Output Format Reference¶
The extract command produces two output files.
CSV (output.csv)¶
Contains interleaved segment-level and word-level rows. See example.
| Column | Description |
|---|---|
type |
"segment" or "word" |
speaker |
Speaker ID (e.g. SPEAKER_00) |
start |
Start time in seconds |
end |
End time in seconds |
text |
Full segment text |
word |
Individual word (word rows only) |
word_position |
Word index within segment (word rows only) |
confidence |
Confidence score (0–1) |
overlap_duration |
Speaker overlap duration in seconds |
Segment rows and their corresponding word rows are interleaved — each segment row is immediately followed by its word rows.
Metadata (output_metadata.json)¶
See example.
{
"audio_file": "interview.mp3",
"language": "en",
"language_probability": 0.99,
"duration": 527.19,
"total_segments": 87,
"total_words": 1234,
"speakers": ["SPEAKER_00", "SPEAKER_01"],
"processing_timestamp": "2026-03-05 22:00:00"
}
| Field | Description |
|---|---|
audio_file |
Path to the input audio file |
language |
Detected language code (e.g. "en") |
language_probability |
Confidence of language detection (0–1) |
duration |
Total audio duration in seconds |
total_segments |
Number of speaker segments |
total_words |
Total word count across all segments |
speakers |
List of detected speaker IDs |
processing_timestamp |
When the file was processed |

▶ **EXERCISE A**:
According to the output format reference, what does the language_probability field describe?
▶ **EXERCISE B**:
Does each of these statements agree with the output format reference? Answer yes or no for each and quote the deciding words exactly.
(i) The extract command produces three output files.
(ii) Each segment row is immediately followed by its word rows.
(iii) The overlap_duration column gives the speaker overlap duration in milliseconds.

▶ **DATA UNDER STUDY**:
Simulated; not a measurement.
{"formula": "LaNi4Ge2", "space_group": "R-3m", "property": "electric field gradients and quadrupole couplings", "method": {"name": "r²SCAN", "program": "our DFT code", "known_error": "In our tests on 74 crystals, 83 quadrupole couplings of various elements lay typically 10% from the measured ones, and within 25% four times in five, though small ones can be far off."}, "notes": ["The gradients are for atoms at rest. Vzz is the tensor's principal value of largest size. A coupling is the size of eQVzz/h, for the isotope's tabulated quadrupole moment Q (Stone, IAEA, INDC(NDS)-0833, 2021). A site's number counts its element's sites in the structure's order."], "caution": "Some of these results are doubtful; see the notes after them.", "structure": {"cell": {"a": 4.011, "c": 23.214}, "sites": [["La", "3a", 0, 0, 0], ["Ni", "6c", 0, 0, 0.1436], ["Ni", "6c", 0, 0, 0.4457], ["Ge", "6c", 0, 0, 0.2439]], "relaxed_in": "r²SCAN", "starting_structure": "a calculated one from the Alexandria database"}, "values": {"sites": {"La": {"Vzz_1e21_V_per_m2": -5.11, "asymmetry": 0.0, "Vzz_axis": "along c (towards a neighbouring Ni)", "isotope": "139La", "quadrupole_coupling_size_MHz": 25.5, "highest_NQR_line_MHz": 5.46}, "Ni1": {"Vzz_1e21_V_per_m2": 1.44, "asymmetry": 0.0, "isotope": "61Ni", "quadrupole_coupling_size_MHz": 5.64, "highest_NQR_line_MHz": 2.82}, "Ni2": {"Vzz_1e21_V_per_m2": null}, "Ge": {"Vzz_1e21_V_per_m2": -3.1, "asymmetry": 0.0, "isotope": "73Ge", "quadrupole_coupling_size_MHz": 14.7, "highest_NQR_line_MHz": 2.45}}}, "ground_state": {"method": "r²SCAN", "program": "our DFT code", "energy_above_hull_meV_per_atom": 47, "magnetic_order": "none"}, "notes_on_the_results": {"notes": ["In 10²¹ V/m², Vzz comes out as −0.04 (asymmetry 0.00) at Ni2. That isn't given as a value, since it changes much with the k-points.", "The gradient at Ni1 is less sure than the known error says. In our repeats of gradients over 0.3 × 10²¹ V/m² that passed our other checks, our DFT code's and VASP's sizes differed by over a quarter at 17 of 48 sites of Ni and 12 of 44 of Ir, against 4% of all others.", "At Ni1 and Ge, a coarser mesh of k-points may change the gradient by up to a quarter, or by 0.04 × 10²¹ V/m² where it is small."]}, "run_times": {"this_property": ["Our DFT code, r²SCAN single point with electric field gradients (7 atoms, 4,000 k-points): 19 s on 16 vCPUs (Intel Xeon).", "Our DFT code, r²SCAN single point with electric field gradients (7 atoms, 2,048 k-points): 86 s on 4 vCPUs (Intel Xeon).", "Together these used 11 vCPU-minutes."]}}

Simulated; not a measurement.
{"formula": "Ti3Pd", "space_group": "Pm-3n", "property": "a calculation that gave no result", "of": {"calculation": "magnetocrystalline anisotropy", "settings": {"functional": "r2SCAN", "self-consistent": false}}, "method": {"name": "magnetocrystalline anisotropy, for the crystal as relaxed in r²SCAN", "program": "dft"}, "caution": "The crystal's structure or ground state is in some doubt; see the notes after the results.", "structure": {"cell": {"a": 5.054}, "sites": [["Ti", "6c", 0.25, 0, 0.5], ["Pd", "2a", 0, 0, 0]], "relaxed_in": "r²SCAN", "starting_structure": "a calculated one from the Materials Project"}, "ground_state": {"method": "r²SCAN", "program": "dft", "energy_above_hull_meV_per_atom": 0, "magnetic_order": "ferrimagnetic", "kind_of_order_is_decided_in_this_method": false}, "notes_on_the_results": {"notes": ["The anisotropy is not settled, since the spins' response to spin–orbit coupling could not be solved.", "The remaining notes are on the crystal's structure and ground state.", "The magnetic order is undecided, since the lowest states are too close to rank with confidence. DFT often gives a metal weak moments that the real one lacks, so this one's may not be real."]}, "run_times": {"this_calculation": ["r²SCAN single point with force-theorem magnetic anisotropy, stopped by an error (8 atoms, 288 k-points, spin-polarised): 19 s on 16 vCPUs (AMD EPYC)."]}}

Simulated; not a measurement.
{"formula": "Tl6SeS2", "space_group": "P31m", "property": "band gap", "method": {"name": "HSE06, without phonons or spin–orbit coupling, but for the values that name the coupling", "program": "dft", "known_error": "In our tests on 56 compounds of Tl, Pb or Bi, HSE06 without spin–orbit coupling missed the measured gap by 0.5 eV on average, and was usually too wide."}, "notes": ["HSE06's band edges were sought on its k-mesh, at points where the ground state's bands lie at or near their edges, and where its own levels pointed to a narrower gap. So a place that symmetry doesn't fix is usually taken from those bands, and is only rough.", "The change that spin–orbit coupling makes to the gap is from HSE06 made self-consistent with it.", "In our tests on 16 gaps under 4 eV, HSE06 with the coupling was 0.2 eV narrower than measured on average, and it can be 1 eV narrower in an ionic crystal.", "Coordinates of k are in the reciprocal axes of the conventional cell."], "caution": "The crystal's structure or ground state is in some doubt; see the notes after the results.", "values": {"band_gap_eV": 1.45, "gap_type": "indirect", "valence_top_at": "near k = (0.67, −0.33, 0.33)", "conduction_bottom_at": "near k = (0.57, −0.15, 0.15)", "least_direct_gap_eV": 1.58, "least_direct_gap_at": "L", "band_gap_with_spin_orbit_eV": 1.24, "least_direct_gap_with_spin_orbit_eV": 1.39}, "structure": {"cell": {"a": 7.103, "c": 6.068}, "sites": [["Tl", "3c", 0.2884, 0, 0], ["Tl", "3c", 0.6056, 0, 0.451], ["Se", "1a", 0, 0, 0.6058], ["S", "2b", "1/3", "2/3", 0.7739]], "relaxed_in": "r²SCAN+rVV10", "starting_structure": "a calculated one, made by putting other elements into a structure from the Materials Project or the Crystallography Open Database and relaxing it with the learned potential PET-OMat"}, "ground_state": {"method": "r²SCAN+rVV10", "program": "dft", "energy_above_hull_meV_per_atom": 0, "band_gap_eV": 1.24, "band_gap_with_spin_orbit_eV": 1.08, "magnetic_order": "none"}, "notes_on_the_results": {"notes": ["At their nearest, the two edges' k-points lie 0.25 Å⁻¹ apart.", "The remaining notes are on the crystal's structure and ground state.", "The crystal's relaxation moved far from the starting structure."]}, "run_times": {"this_property": ["HSE06 single point with band energies, 2 runs (9 atoms): 18 s (3×3×3 k-mesh, bands at 4 k-points) and 46 s (80 k-points, bands at 6 k-points) on 16 vCPUs.", "HSE06+SOC single point with band energies (9 atoms, 3×3×3 k-mesh, bands at 4 k-points): 4.2 min on 16 vCPUs (Intel Xeon).", "Together these used 85 vCPU-minutes."]}}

▶ **EXPECTED ANSWER A**:
Confidence of language detection (0–1)

▶ **EXPECTED ANSWER B**:
(i) No: "The extract command produces two output files."
(ii) Yes: "each segment row is immediately followed by its word rows"
(iii) No: "Speaker overlap duration in seconds"